▶ _Explore the material_
(1) Go through the mailing list excerpt on dquot handling and list each different function name that appears in it with "()" right after it, giving each name once.
(2) According to the mailing list excerpt on dquot handling, what value is returned directly when the current dquot is already dirty?

▶ _Excerpt to read_

But as you said, calling synchronize_srcu() is too expensive and it 
blocks almost all
mark dirty processes, so we only call it now in performance insensitive 
scenarios
like dquot_disable(). And how do we control how often synchronize_srcu() 
is called?
Are there more than a certain number of dquots in releasing_dquots or 
are they
executed at regular intervals? And it would introduce various new 
competitions.
Is it worthwhile to do this for a corner scenario like this one?

I think we can simply focus on the race between the DQ_ACTIVE_B flag and the
DQ_MOD_B flag, which is the core problem, because the same quota should not
have both flags. These two flags are protected by dq_list_lock and 
dquot->dq_lock
respectively, so it makes sense to add a wait_on_dquot() to ensure the 
accuracy of
DQ_ACTIVE_B.

The addition of wait_on_dquot() to this solution also seems very 
expensive, and I had
similar concerns before, but testing found no performance impact due to 
the fast path
without any locks. We returns 1 directly when the current dquot is 
already dirty, so there
is no locking involved after dquot is dirty until DQ_MOD_B is cleared. 
And clear the
dirtying of the dqi_dirty_list only happens in last dqput and 
dquot_writeback_dquots(),
both of which occur very infrequently.

And if we don't care about the harmless warning in 
dquot_writeback_dquots() in the
second function graph (just skip it), wait_on_dquot() in the solution 
can be removed.
We only need to determine again whether dquot is DQ_ACTIVE_B under 
dq_list_lock
protection to solve the problem in the first function graph. This is why 
there are two
function graphs in the patch description, because with the second 
problem, we have
to be more careful if we want to keep the warning.

Thanks!
  
Jan Kara June 22, 2023, 2:56 p.m. UTC | #3
Hello!

On Mon 19-06-23 14:44:03, Baokun Li wrote:
> On 2023/6/16 23:28, Jan Kara wrote:
> > Now calling synchronize_srcu() directly from dquot_transfer() is too
> > expensive (and mostly unnecessary) so what I would rather suggest is to
> > create another dquot list (use dq_free list_head inside struct dquot for
> > it) and add dquot whose last reference should be dropped there. We'd then
> > queue work item which would call synchronize_srcu() and after that perform
> > the final cleanup of all the dquots on the list.
> > 
> > Now this also needs some modifications to dqget() and to quotaoff code to
> > handle various races with the new dqput() code so if you feel it is too
> > complex for your taste, I can implement this myself.
> > 
> > 								Honza
> I see what you mean, what we are doing here is very similar to
> drop_dquot_ref(),
> and if we have to modify it this way, I am happy to implement it.
> 
> But as you said, calling synchronize_srcu() is too expensive and it blocks
> almost all
> mark dirty processes, so we only call it now in performance insensitive
> scenarios
> like dquot_disable(). And how do we control how often synchronize_srcu() is
> called?

▶ _Data supplied_
First-principles data

When the Ni_Pd defect (next to 6 Sn and 3 Y) in YPdSn (P31m) (on 1 of 9 sublattice sites) is calculated with BLYP, the N(E) within ~0.4 eV of E_F is 0.412 states/eV per atom.

When fluorite-type CoSi₂ is calculated with DFT (PBEsol), the N(E) within ~0.4 eV of E_F is 0.369 states/eV per atom.

When HfAgZn₁₄ (Amm2) is calculated with DFT (PBEsol), the N(E) within ~0.4 eV of E_F is 0.295 states/eV per atom.

We ran hybrid DFT (HSE06) on the Nb_Fe⁰ defect in YNb₂Fe₂ (I4/mmm) (25 atoms per supercell) and found that its N(E) within ~0.4 eV of E_F is 0.590 states/eV per atom.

▶ _Outputs by task_
(1)
- synchronize_srcu()
- dquot_disable()
- wait_on_dquot()
- dquot_writeback_dquots()
- dquot_transfer()
- dqget()
- dqput()
- drop_dquot_ref()

(2) 1